*Exercise instructions*: The entries below contain a line with "InAg in P4mm, No." and a line with "ordered Hf₀.₅Zr₀.₅ in". Quote exactly those two lines and all lines between them.

(Stored data)
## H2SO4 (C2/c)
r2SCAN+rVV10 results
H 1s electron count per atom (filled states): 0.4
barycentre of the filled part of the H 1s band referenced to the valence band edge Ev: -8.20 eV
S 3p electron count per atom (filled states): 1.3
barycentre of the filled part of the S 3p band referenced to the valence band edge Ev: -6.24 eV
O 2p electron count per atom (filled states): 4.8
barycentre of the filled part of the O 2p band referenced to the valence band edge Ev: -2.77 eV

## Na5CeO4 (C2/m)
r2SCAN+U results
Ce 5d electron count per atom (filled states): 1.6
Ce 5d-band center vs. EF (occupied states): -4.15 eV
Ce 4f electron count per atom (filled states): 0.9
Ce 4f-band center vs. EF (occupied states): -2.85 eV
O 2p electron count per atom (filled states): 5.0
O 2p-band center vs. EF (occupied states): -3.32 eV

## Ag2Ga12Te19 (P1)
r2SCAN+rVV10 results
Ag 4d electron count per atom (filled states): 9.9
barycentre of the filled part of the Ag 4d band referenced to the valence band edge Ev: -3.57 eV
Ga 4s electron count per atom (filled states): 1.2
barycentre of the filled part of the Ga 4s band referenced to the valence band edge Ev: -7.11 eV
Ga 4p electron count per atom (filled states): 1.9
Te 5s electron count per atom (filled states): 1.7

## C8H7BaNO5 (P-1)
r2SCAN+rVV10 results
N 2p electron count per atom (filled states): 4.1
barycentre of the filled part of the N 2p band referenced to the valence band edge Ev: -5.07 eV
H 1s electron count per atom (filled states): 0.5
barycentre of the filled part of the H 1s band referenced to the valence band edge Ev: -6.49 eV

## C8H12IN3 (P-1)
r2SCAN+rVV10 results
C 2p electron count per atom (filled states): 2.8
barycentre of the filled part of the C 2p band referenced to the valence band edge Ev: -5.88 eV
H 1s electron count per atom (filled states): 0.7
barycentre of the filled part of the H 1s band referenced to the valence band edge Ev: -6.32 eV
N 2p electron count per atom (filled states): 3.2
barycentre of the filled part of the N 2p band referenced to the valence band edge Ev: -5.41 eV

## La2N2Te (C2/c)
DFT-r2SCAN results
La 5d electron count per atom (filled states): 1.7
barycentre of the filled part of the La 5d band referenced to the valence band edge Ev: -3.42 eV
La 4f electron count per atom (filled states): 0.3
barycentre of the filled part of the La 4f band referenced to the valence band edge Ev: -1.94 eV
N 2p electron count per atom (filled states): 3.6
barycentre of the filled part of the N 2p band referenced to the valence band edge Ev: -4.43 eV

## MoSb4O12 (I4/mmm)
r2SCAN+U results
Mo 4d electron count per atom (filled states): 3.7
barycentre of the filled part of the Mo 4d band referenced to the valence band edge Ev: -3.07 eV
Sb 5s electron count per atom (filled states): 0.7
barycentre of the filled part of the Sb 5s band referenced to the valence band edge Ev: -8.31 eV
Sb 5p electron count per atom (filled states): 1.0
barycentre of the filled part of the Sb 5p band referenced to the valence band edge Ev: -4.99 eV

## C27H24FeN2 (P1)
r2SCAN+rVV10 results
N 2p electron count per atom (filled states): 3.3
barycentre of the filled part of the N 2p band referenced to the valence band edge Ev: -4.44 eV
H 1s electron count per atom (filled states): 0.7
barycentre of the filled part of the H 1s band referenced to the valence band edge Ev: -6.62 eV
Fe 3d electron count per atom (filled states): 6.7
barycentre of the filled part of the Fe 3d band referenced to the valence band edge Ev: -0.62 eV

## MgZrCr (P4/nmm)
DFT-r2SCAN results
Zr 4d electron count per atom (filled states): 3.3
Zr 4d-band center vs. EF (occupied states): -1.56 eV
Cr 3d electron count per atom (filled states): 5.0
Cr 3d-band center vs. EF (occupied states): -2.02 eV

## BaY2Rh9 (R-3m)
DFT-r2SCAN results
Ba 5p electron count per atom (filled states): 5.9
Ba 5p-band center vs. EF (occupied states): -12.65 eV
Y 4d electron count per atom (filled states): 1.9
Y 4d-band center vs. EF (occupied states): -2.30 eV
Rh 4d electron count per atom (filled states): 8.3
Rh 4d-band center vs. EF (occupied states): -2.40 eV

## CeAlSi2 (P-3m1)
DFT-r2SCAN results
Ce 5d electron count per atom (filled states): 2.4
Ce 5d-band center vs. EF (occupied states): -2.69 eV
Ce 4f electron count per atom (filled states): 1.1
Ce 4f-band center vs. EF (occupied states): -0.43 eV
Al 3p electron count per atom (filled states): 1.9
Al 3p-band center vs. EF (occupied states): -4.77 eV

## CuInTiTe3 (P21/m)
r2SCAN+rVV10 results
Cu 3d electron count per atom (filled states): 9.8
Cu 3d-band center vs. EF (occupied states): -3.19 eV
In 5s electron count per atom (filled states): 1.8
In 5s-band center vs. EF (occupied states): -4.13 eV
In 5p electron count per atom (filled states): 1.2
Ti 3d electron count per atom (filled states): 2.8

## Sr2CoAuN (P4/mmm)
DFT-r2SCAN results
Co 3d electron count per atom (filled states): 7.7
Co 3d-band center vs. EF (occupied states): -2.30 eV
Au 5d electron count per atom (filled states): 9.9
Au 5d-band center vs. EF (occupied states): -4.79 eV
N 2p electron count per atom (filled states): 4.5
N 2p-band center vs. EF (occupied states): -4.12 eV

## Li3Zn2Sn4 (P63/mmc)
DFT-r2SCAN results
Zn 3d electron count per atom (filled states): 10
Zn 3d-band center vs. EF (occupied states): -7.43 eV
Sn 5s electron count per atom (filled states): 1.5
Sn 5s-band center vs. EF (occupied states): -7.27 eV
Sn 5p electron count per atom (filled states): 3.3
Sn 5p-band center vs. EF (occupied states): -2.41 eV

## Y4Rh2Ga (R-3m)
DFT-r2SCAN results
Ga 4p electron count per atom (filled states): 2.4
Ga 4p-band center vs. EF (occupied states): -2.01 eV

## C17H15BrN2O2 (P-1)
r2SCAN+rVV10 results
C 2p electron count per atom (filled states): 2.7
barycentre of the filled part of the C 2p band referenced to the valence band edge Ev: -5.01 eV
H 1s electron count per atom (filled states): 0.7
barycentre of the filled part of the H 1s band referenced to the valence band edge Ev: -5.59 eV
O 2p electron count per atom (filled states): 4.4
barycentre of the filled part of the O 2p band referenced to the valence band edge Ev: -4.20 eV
* * *
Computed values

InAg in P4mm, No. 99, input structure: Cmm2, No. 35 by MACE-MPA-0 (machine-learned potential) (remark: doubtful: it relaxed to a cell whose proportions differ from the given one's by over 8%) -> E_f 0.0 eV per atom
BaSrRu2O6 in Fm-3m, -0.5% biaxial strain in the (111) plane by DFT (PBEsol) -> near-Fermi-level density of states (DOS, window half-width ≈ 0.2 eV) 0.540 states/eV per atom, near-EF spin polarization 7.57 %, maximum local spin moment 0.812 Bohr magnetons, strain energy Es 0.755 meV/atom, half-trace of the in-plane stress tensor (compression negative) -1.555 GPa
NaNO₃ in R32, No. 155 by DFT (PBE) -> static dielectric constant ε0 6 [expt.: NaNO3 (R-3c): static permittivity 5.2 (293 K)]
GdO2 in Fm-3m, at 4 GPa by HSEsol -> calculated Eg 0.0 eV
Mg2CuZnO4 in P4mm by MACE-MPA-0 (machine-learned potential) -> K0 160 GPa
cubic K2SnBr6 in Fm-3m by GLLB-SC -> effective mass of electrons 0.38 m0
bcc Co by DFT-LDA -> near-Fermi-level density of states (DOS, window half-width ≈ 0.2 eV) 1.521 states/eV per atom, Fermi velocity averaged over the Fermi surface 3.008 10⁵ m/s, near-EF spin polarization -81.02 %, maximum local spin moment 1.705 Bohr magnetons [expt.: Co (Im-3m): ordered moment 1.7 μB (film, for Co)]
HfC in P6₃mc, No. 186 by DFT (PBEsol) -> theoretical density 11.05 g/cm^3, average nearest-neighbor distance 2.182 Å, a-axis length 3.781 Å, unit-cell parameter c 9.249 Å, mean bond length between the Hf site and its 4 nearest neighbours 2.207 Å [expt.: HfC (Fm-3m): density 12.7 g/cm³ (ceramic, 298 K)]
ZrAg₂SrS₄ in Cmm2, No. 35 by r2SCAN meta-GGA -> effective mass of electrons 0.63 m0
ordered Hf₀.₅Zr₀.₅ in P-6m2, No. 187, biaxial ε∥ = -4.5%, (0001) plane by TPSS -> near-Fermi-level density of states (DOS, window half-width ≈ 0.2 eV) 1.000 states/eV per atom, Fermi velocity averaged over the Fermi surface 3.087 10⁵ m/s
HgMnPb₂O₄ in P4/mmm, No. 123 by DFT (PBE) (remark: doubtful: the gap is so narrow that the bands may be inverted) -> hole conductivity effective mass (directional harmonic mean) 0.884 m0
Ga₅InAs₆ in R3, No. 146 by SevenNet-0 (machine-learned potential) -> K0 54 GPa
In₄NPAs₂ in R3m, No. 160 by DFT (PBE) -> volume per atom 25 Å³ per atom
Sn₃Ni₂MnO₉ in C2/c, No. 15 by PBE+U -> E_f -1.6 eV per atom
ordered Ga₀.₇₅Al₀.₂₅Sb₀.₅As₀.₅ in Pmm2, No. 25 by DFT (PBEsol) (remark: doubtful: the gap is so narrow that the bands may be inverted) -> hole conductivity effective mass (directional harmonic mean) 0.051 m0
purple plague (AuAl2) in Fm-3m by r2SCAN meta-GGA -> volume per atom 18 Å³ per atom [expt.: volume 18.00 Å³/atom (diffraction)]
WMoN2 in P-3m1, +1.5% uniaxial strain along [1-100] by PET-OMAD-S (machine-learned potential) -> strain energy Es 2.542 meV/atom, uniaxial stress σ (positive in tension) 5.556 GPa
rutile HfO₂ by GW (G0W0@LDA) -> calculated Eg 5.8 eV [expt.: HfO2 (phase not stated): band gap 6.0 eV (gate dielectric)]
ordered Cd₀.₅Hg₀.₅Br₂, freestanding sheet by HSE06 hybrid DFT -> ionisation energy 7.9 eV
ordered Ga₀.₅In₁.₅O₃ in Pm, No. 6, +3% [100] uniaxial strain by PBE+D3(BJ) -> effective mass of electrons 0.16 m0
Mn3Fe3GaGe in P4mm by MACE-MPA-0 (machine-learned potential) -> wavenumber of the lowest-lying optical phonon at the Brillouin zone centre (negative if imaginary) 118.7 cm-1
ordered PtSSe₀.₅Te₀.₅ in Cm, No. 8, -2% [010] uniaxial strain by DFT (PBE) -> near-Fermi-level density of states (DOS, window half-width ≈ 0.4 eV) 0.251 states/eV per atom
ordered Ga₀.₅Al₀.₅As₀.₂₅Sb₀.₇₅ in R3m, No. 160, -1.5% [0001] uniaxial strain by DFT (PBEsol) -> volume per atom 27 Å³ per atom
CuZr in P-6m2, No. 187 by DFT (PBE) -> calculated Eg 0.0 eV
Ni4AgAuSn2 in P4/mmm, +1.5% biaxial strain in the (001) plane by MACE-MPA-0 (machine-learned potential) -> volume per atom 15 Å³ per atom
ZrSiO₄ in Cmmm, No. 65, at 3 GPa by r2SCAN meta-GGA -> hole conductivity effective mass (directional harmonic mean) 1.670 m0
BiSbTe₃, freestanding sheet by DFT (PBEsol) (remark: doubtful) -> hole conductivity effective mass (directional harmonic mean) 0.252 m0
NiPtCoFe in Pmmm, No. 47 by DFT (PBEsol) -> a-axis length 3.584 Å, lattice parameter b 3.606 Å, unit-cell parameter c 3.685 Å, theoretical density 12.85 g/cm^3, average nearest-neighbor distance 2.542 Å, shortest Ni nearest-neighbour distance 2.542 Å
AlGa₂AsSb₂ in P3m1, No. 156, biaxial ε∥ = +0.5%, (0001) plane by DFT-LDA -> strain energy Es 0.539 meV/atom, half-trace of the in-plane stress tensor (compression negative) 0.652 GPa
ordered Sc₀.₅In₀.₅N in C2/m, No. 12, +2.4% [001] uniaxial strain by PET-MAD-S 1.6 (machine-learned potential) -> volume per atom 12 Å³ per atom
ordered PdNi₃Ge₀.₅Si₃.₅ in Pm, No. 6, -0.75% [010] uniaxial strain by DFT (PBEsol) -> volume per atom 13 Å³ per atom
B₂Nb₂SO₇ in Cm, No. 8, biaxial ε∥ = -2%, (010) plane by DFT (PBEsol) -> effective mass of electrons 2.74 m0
--
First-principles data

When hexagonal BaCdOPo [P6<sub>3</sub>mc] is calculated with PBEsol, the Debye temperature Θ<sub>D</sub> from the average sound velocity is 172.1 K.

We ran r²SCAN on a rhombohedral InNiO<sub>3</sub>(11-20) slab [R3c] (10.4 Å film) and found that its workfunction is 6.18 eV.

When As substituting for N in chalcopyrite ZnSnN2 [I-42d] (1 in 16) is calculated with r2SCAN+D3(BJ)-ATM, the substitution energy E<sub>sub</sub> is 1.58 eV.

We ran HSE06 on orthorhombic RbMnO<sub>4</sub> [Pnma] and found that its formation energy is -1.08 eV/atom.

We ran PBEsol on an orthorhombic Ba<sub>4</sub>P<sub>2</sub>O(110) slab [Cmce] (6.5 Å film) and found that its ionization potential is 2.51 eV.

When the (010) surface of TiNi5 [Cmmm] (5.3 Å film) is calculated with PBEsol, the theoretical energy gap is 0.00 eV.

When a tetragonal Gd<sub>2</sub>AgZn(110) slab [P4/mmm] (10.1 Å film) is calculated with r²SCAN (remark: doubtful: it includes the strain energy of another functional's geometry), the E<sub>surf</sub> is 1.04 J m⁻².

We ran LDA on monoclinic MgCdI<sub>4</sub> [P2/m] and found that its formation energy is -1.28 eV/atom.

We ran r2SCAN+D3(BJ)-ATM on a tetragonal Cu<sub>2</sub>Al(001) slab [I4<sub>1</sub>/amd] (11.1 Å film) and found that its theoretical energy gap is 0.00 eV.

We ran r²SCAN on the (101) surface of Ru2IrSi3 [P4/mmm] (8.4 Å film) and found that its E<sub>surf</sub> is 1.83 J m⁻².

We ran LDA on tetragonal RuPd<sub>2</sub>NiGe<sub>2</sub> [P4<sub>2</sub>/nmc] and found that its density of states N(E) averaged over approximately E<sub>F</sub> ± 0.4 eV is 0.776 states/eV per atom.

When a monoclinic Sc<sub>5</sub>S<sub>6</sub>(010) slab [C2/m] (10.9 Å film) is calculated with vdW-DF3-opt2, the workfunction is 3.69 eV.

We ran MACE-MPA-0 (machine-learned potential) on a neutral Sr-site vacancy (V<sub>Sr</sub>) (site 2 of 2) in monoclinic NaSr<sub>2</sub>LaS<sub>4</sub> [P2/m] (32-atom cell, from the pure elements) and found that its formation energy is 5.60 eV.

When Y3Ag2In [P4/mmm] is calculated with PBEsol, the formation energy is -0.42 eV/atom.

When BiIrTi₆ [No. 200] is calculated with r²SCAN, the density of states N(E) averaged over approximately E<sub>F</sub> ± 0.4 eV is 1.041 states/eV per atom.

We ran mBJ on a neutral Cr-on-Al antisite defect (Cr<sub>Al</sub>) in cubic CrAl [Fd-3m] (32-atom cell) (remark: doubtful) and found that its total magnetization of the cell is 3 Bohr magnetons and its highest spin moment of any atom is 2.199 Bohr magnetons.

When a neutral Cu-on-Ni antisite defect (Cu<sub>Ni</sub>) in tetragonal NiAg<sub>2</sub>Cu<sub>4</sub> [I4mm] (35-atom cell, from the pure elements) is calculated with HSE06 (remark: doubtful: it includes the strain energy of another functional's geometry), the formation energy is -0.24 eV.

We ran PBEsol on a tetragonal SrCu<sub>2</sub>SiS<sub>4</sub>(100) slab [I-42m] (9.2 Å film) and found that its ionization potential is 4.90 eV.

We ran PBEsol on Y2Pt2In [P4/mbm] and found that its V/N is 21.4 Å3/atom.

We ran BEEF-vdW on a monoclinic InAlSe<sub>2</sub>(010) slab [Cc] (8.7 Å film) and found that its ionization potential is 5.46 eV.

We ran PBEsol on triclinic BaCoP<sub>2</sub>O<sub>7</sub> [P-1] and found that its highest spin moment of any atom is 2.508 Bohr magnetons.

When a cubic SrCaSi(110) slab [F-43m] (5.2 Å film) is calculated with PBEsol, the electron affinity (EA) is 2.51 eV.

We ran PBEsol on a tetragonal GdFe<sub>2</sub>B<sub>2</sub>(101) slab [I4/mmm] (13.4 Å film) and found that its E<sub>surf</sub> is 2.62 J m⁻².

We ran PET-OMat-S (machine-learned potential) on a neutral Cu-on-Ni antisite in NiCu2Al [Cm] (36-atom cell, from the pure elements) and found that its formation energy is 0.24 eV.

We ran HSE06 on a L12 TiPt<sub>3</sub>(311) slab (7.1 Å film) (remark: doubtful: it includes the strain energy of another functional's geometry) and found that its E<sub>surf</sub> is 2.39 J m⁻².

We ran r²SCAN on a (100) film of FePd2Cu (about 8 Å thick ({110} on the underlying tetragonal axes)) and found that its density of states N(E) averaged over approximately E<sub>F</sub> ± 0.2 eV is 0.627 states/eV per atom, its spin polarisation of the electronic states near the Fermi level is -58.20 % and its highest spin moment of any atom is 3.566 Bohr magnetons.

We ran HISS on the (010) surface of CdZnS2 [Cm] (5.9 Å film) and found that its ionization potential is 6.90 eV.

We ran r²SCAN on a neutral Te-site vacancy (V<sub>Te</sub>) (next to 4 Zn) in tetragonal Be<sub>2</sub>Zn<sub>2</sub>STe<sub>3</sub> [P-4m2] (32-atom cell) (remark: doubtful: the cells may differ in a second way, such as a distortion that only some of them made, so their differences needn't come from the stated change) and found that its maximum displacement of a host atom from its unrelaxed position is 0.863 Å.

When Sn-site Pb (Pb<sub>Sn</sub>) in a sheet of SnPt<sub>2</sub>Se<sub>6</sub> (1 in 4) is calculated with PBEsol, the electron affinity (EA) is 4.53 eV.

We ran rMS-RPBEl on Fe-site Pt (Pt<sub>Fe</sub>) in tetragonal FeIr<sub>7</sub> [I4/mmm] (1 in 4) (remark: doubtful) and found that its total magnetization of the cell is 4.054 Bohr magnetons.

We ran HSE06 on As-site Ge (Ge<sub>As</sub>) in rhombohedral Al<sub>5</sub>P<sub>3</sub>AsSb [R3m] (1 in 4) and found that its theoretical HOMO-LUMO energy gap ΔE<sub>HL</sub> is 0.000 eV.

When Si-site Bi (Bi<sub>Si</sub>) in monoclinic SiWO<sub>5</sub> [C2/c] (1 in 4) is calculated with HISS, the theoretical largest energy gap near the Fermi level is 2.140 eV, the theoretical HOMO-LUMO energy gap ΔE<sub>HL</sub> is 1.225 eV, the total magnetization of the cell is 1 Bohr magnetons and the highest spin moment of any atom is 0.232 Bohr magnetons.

*Exercise answer*:
InAg in P4mm, No. 99, input structure: Cmm2, No. 35 by MACE-MPA-0 (machine-learned potential) (remark: doubtful: it relaxed to a cell whose proportions differ from the given one's by over 8%) -> E_f 0.0 eV per atom
BaSrRu2O6 in Fm-3m, -0.5% biaxial strain in the (111) plane by DFT (PBEsol) -> near-Fermi-level density of states (DOS, window half-width ≈ 0.2 eV) 0.540 states/eV per atom, near-EF spin polarization 7.57 %, maximum local spin moment 0.812 Bohr magnetons, strain energy Es 0.755 meV/atom, half-trace of the in-plane stress tensor (compression negative) -1.555 GPa
NaNO₃ in R32, No. 155 by DFT (PBE) -> static dielectric constant ε0 6 [expt.: NaNO3 (R-3c): static permittivity 5.2 (293 K)]
GdO2 in Fm-3m, at 4 GPa by HSEsol -> calculated Eg 0.0 eV
Mg2CuZnO4 in P4mm by MACE-MPA-0 (machine-learned potential) -> K0 160 GPa
cubic K2SnBr6 in Fm-3m by GLLB-SC -> effective mass of electrons 0.38 m0
bcc Co by DFT-LDA -> near-Fermi-level density of states (DOS, window half-width ≈ 0.2 eV) 1.521 states/eV per atom, Fermi velocity averaged over the Fermi surface 3.008 10⁵ m/s, near-EF spin polarization -81.02 %, maximum local spin moment 1.705 Bohr magnetons [expt.: Co (Im-3m): ordered moment 1.7 μB (film, for Co)]
HfC in P6₃mc, No. 186 by DFT (PBEsol) -> theoretical density 11.05 g/cm^3, average nearest-neighbor distance 2.182 Å, a-axis length 3.781 Å, unit-cell parameter c 9.249 Å, mean bond length between the Hf site and its 4 nearest neighbours 2.207 Å [expt.: HfC (Fm-3m): density 12.7 g/cm³ (ceramic, 298 K)]
ZrAg₂SrS₄ in Cmm2, No. 35 by r2SCAN meta-GGA -> effective mass of electrons 0.63 m0
ordered Hf₀.₅Zr₀.₅ in P-6m2, No. 187, biaxial ε∥ = -4.5%, (0001) plane by TPSS -> near-Fermi-level density of states (DOS, window half-width ≈ 0.2 eV) 1.000 states/eV per atom, Fermi velocity averaged over the Fermi surface 3.087 10⁵ m/s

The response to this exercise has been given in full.